Howes had noted that, prior to 1980, value maps were generally compiled for one-off research and development projects. They were very labour-intensive to prepared without computers. He only rarely found value maps in connection with tax administration, because that would require them to cover the entire area of a tax authority.

Now, however, the countries surveyed almost all have computerised map and land ownership cadastres. All also have property taxes, with the majority valuing land separately from buildings, usually for a tax-related purpose but only rarely for a separate land value tax. About half already use or are implementing CAMA and all use GIS extensively.

Rudd Kathmann, of the Netherlands Council for Real Estate Assessors, states: “Value maps are used for analysing results of CAMA assessments and market developments. Professor Kauko Viitanen, of the Institute of Real Estate Studies at Helsinki University, says: “We are using many kinds of value maps in tax, statistics, market analysis, planning, etc. Chan Hak of the Hong Kong Lands Department claims: “Value maps would be widely used not just by government departments but also the private sector.

My own research has a UK focus. Countries have such a variation in their political, legal, cultural and technological status that it would be far too complicated to draw conclusions as to the cost effectiveness of value maps everywhere. In England we have a peculiarly secretive and disjointed collection of publicly held information about land, with different ministers responsible for different bits of the picture.

If the information could be brought together and maintained, the potential is there to discover the ’economic signatures' of all kinds of physical interactions between mankind and nature: from moving a bus route to assigning special status to a high school, even to predictions on the sea-level effect of global warming.

It seems to me that for governments to attempt the complex task of managing land use sustainably without developing and exploiting value maps, alongside land use and topographic maps, would be like weather forecasters denying themselves barometers.
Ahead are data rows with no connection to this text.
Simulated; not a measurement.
{"formula": "Rb2ZrS3", "space_group": "Cmcm", "property": "effective masses", "method": {"name": "r²SCAN+rVV10 without spin–orbit coupling or phonons, as the bare bands' conductivity masses, averaged over each edge's carriers at 300 K", "program": "The DFT code and BoltzTraP2 26.3.1", "known_error": "In our tests against HSE06 with spin–orbit coupling, r²SCAN's mean masses were 8% off for the electrons of 12 semiconductors and 13% off for the holes of nine, which were mostly too light."}, "notes": ["A carrier's mass is the harmonic mean over directions.", "The distance to the next band is the least at one k-point, among the states within 0.1 eV of the edge.", "Coordinates of k are in the reciprocal axes of the conventional cell.", "The remaining notes are on the crystal's structure and ground state.", "The gap in r²SCAN+rVV10 is typically 20 to 30% too narrow, by our tests."], "values": {"electron_mass_mₑ": 0.82, "electron_masses_by_direction_mₑ": {"along c": 0.32, "along a": 2.5, "along b": 5.7}, "electron_density_of_states_mass_mₑ": 1.4, "effective_density_of_conduction_states_at_300_K_per_cm3": 4.1e+19, "conduction_bottom_at": "zone-boundary point k = (1, 0, 0)", "distance_to_the_next_conduction_band_eV": 0.97, "hole_mass_mₑ": 0.83, "hole_masses_by_direction_mₑ": {"along c": 0.36, "along b": 1.3, "along a": 23}, "hole_density_of_states_mass_mₑ": 1.7, "effective_density_of_valence_states_at_300_K_per_cm3": 5.8e+19, "valence_top_at": "zone-boundary point k = (1, 0, 0)", "distance_to_the_next_valence_band_eV": 0.12}, "structure": {"cell": {"a": 12.181, "b": 8.785, "c": 6.828}, "sites": [["Rb", "8g", 0.1573, 0.1635, 0.25], ["Zr", "4c", 0, 0.586, 0.25], ["S", "4c", 0, 0.8534, 0.25], ["S", "8e", 0.3595, 0, 0]], "relaxed_in": "r²SCAN+rVV10", "starting_structure": "a calculated one, made by putting other elements into a structure from the Materials Project or the Crystallography Open Database and relaxing it with the learned potential PET-OMat"}, "ground_state": {"method": "r²SCAN+rVV10", "program": "dft", "energy_above_hull_meV_per_atom": 0, "magnetic_order": "none"}, "run_times": {"this_property": ["r²SCAN+rVV10 single point with band energies, 5 runs (12 atoms, 36 k-points): from 5 s (bands at 32 k-points) to 16 s (bands at 320 k-points) on 16 vCPUs, summing to 60 s.", "BoltzTraP2, band interpolation and Boltzmann transport (12 atoms, 4 bands, 374 irreducible k-points): 6 s on 4 vCPUs (AMD EPYC).", "Together these used 16 vCPU-minutes."]}}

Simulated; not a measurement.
{"formula": "BaSr3As3", "space_group": "P2_13", "property": "Bader charges", "method": {"name": "r²SCAN+rVV10, with Bader's analysis of the density", "program": "our DFT code", "known_error": "In our tests on over 100 crystals, our DFT code's and VASP's mean charges of an element differed by 0.01 e in the median, and by about 0.3 e at most, in perchlorates, where our DFT code's match a calculation with all the electrons."}, "notes": ["A Bader charge is not an oxidation state: in a salt it's usually smaller, and in an alloy it also counts how the atoms share the space.", "Our own script averages the atoms' charges, and gives any maximum of the density on a bond between two like atoms of a non-metal or metalloid to those atoms.", "Electrons between the atoms, as in an electride, count as an atom's unless the density has a maximum there."], "structure": {"cell": {"a": 9.545}, "sites": [["Ba", "4a", 0.3214, 0.3214, 0.3214], ["Sr", "4a", 0.0697, 0.0697, 0.0697], ["Sr", "4a", 0.5699, 0.5699, 0.5699], ["Sr", "4a", 0.8203, 0.8203, 0.8203], ["As", "12b", 0.0043, 0.7501, 0.1311]], "relaxed_in": "r²SCAN+rVV10", "starting_structure": "a calculated one from the Alexandria database"}, "values": {"mean_charges_e": {"Ba": 1.23, "Sr": 1.39, "As": -1.8}, "mean_basin_volumes_Å3": {"Ba": 27.6, "Sr": 20.7, "As": 42.5}}, "ground_state": {"method": "r²SCAN+rVV10", "program": "our DFT code", "energy_above_hull_meV_per_atom": 60, "magnetic_order": "none"}, "notes_on_the_results": {"notes": ["The remaining notes are on the crystal's structure and ground state.", "The ground state's Fermi level lies about 0.5 eV below a gap of about 1.8 eV, with 4 holes between them for every 28 atoms."]}, "run_times": {"this_property": ["Our DFT code, r²SCAN+rVV10 single point with Bader charges (28 atoms, 108 k-points): 55 s on 16 vCPUs (Intel Xeon)."]}}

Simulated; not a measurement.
{"formula": "NaTlO2", "space_group": "R-3m", "property": "orbital make-up of the electronic states", "method": {"name": "r²SCAN, with Löwdin's projections of the states", "program": "our DFT code", "known_error": "In our tests on 61 crystals, our DFT code and VASP agreed within 0.05 eV on a centre and 1 point on a share nine times in ten, but another choice of orbitals often changes a share by 10 to 60% of itself, and typically moves a centre by 0.1 eV, or by 0.3 for an early metal's d and 0.7 for a metal's p."}, "notes": ["Our DFT code projects the states on free atoms' orbitals, made orthogonal by Löwdin's method, and our own script averages over energy, so counts and shares are approximate.", "A shell's centre is the mean energy of the middle 80% of its filled states, over all its element's atoms, and its marks are the means around their 10% and 90% points. Its count includes its share of the bonds, so a formally empty shell has one too.", "What a shell has below the lowest energy that is counted, as in the 2s bands of N, O and F, is left out, so its count can be short.", "Energies are from the valence-band top, and states are counted down to −12 eV, or −17 for Tl 6s. A shell may have gaps between its marks, so its centre is a mean and needn't be a level. Weight in a distant band can pull a mark far out, and the centre too.", "The shares of the highest filled and the lowest empty state are means over any states that are degenerate with them. Those within 0.3 eV can differ, since a flatter band nearby can outweigh that state.", "These states are calculated without spin–orbit coupling, which would split Tl 6p."], "caution": "Some of these results are doubtful; see the notes after them.", "structure": {"cell": {"a": 3.366, "c": 16.42}, "sites": [["Na", "3a", 0, 0, 0], ["Tl", "3b", 0, 0, 0.5], ["O", "6c", 0, 0, 0.242]], "relaxed_in": "r²SCAN", "starting_structure": "a calculated one from the Materials Project"}, "values": {"filled_shells": {"Tl 6s": {"electrons_per_atom": 0.8, "centre_eV": -4.89, "lower_mark_eV": -5.0, "upper_mark_eV": -4.5}, "Tl 6p": {"electrons_per_atom": 0.8, "centre_eV": -2.5, "lower_mark_eV": -4.9, "upper_mark_eV": -1.3}, "O 2p": {"electrons_per_atom": 5.0, "centre_eV": -1.58, "lower_mark_eV": -4.5, "upper_mark_eV": -0.3}}, "shares_within_0.3_eV_of_the_valence_band_top_percent": {"O 2p": 93, "the rest": 7}, "shares_within_0.3_eV_of_the_conduction_band_bottom_percent": {"O 2p": 33, "Tl 6s": 19, "Tl 6p": 1, "the rest": 48}, "shares_of_the_highest_filled_state_percent": {"O 2p": 93, "the rest": 7}, "shares_of_the_lowest_empty_state_percent": {"O 2p": 27, "Tl 6s": 19, "the rest": 54}}, "ground_state": {"method": "r²SCAN", "program": "our DFT code", "energy_above_hull_meV_per_atom": 0, "magnetic_order": "none"}, "notes_on_the_results": {"notes": ["The rest of the states lies in shells that aren't named, such as most elements' outer s, or in no orbital, as between the atoms. At the conduction-band bottom it is so large that the named shells are a poor description. Most metals' empty p shells aren't projected on, so their neighbours' counts and shares take in part of that weight.", "The remaining notes are on the crystal's structure and ground state.", "At its size, the gap in r²SCAN is typically 20 to 40% too narrow, by our tests, and can be under half the real one."]}, "run_times": {"this_property": ["Our DFT code, r²SCAN single point with density of states (4 atoms, 9×9×9 k-mesh, 19×19×19 k-mesh for the density of states): 12 s on 4 vCPUs (AMD EPYC)."]}}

Just because measurement of air pressure is more difficult than measuring temperature and precipitation and the phenomenon is itself unseen, does not make it less important. Land values, as distinct from building values, are not created by the owner of a piece of land but by the entire community within which each site sits. Therefore there should be no privacy attached to land value maps: they are a reflection of the economic health and wealth of a community and not of individual effort. Land value maps can and ought to be in the public domain just like weather maps and street maps. The property industry and its clients effectively all of us ought to demand that much more research goes into exploiting CAMA and GIS to ensure that this happens.